---------- Text passage

So last night I got a text from DH at work "Are we ever going to be able to save this or is it just doomed because of our personalities?" I responded IDK. This started a whole text conversation where he basically told me we got married a year ago and agreed to share our lives, all of it, not just the good and now I'm trying to back out of that. I told him it's not backing out, it's being respectful of his place and parenting and his choices in regards to his kids. That it is not pushing my ideas and values on him and allowing him the ability to do what he feels is the right thing. Among a variety of other things.

Of course I got the "you won't even listen to my side of it. And this will only make things worse. This plan of yours is a route to the end" I said I was sorry he felt that way. That I felt it would make things better. That it was worth a try. That I have heard his side and all he has is continue status quo which isn't working, or get divorced. I told him if you don't want to try a different approach to save our marriage then I will respect your decision and sign your papers. Draw them up. Of course it was "I didn't say I want a divorce!!" Ummm yeah, it's something you have brought up a few times over the weekend...

--------------------

• Work task
According to the forum-style post about a strained marriage, how long ago did the couple get married, as stated in the text conversation?

---------- Data block

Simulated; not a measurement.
{"formula": "AgMgZnF6", "space_group": "C2/c", "property": "altermagnetism and spin splitting", "method": {"name": "r²SCAN", "program": "dft", "known_error": "Its classing of a given order agreed with a second analysis for all 137 antiferromagnets in our tests, so it is as sure as the calculated order and structure."}, "notes": ["In the calculated order, spins are opposed in all of the Ag–Ag pairs at 4.70 Å and in none at 5.16 Å. The real crystal's pattern can be another.", "The remaining notes are on the crystal's structure and ground state.", "r²SCAN can choose the wrong magnetic order, or give one to a crystal that really has none."], "caution": "The crystal's structure or ground state is in some doubt; see the notes after the results.", "structure": {"cell": {"a": 5.16, "b": 9.247, "c": 9.407, "beta": 91.7}, "sites": [["Ag", "4a", 0, 0, 0], ["Mg", "4e", 0, 0.3504, 0.25], ["Zn", "4e", 0, 0.6827, 0.25], ["F", "8f", 0.1575, 0.4879, 0.8629], ["F", "8f", 0.1826, 0.1537, 0.869], ["F", "8f", 0.1876, 0.2019, 0.3577]], "relaxed_in": "r²SCAN", "starting_structure": "a calculated one from the Alexandria database"}, "values": {"is_altermagnet": false, "largest_spin_moment_within_a_sphere_μB": 0.6, "best_other_order_less_best_altermagnet_meV_per_magnetic_atom": -1.2}, "ground_state": {"method": "r²SCAN", "program": "dft", "energy_above_hull_meV_per_atom": 47, "magnetic_order": "antiferromagnetic"}, "notes_on_the_results": {"notes": ["It isn't an altermagnet, since a translation takes one spin's atoms to the other's, which makes the two spins' bands the same at every k-point. Of the orders that were searched, the best altermagnet lies 1.2 meV per Ag higher.", "The remaining notes are on the crystal's structure and ground state.", "The crystal's relaxation began in space group P-31c with 18 atoms in the primitive cell, and didn't keep that symmetry.", "Against the structure on which the magnetic orders were first compared, the lowest one's relaxation strains the crystal by up to 2.2% and shifts atoms by up to 0.24 Å.", "Without a U, the gap in r²SCAN of a compound with moments on an open d shell can be several times too narrow."]}}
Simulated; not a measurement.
{"formula": "CaNiBN", "space_group": "P4/nmm", "property": "Bader charges", "method": {"name": "r²SCAN, with Bader's analysis of the density", "program": "our DFT code", "known_error": "In our tests on over 100 crystals, our DFT code's and VASP's mean charges of an element differed by 0.01 e in the median, and by about 0.3 e at most, in perchlorates, where our DFT code's match a calculation with all the electrons."}, "notes": ["A Bader charge is not an oxidation state: in a salt it's usually smaller, and in an alloy it also counts how the atoms share the space.", "Our own script averages the atoms' charges, and gives any maximum of the density on a bond between two like atoms of a non-metal or metalloid to those atoms.", "Electrons between the atoms, as in an electride, count as an atom's unless the density has a maximum there."], "caution": "The crystal's structure or ground state is in some doubt; see the notes after the results.", "values": {"mean_charges_e": {"Ca": 1.48, "Ni": -0.13, "B": 0.73, "N": -2.08}, "mean_basin_volumes_Å3": {"Ca": 11.6, "Ni": 12.5, "B": 6.2, "N": 16.3}}, "structure": {"origin_choice": 2, "cell": {"a": 3.505, "c": 7.589}, "sites": [["Ca", "2c", 0.25, 0.25, 0.3416], ["Ni", "2a", 0.75, 0.25, 0], ["B", "2c", 0.25, 0.25, 0.8473], ["N", "2c", 0.25, 0.25, 0.6644]], "relaxed_in": "r²SCAN", "starting_structure": "a calculated one from the Materials Project"}, "ground_state": {"method": "r²SCAN", "program": "our DFT code", "energy_above_hull_meV_per_atom": 0, "magnetic_order": "none"}, "notes_on_the_results": {"notes": ["The remaining notes are on the crystal's structure and ground state.", "The ground state's bands, in r²SCAN, touch or overlap only slightly, and that functional can close a real gap."]}, "run_times": {"this_property": ["Our DFT code, r²SCAN single point with Bader charges (8 atoms, 968 k-points): 16 s on 4 vCPUs (AMD EPYC)."]}}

--------------------

• Solution to the exercise
A year ago.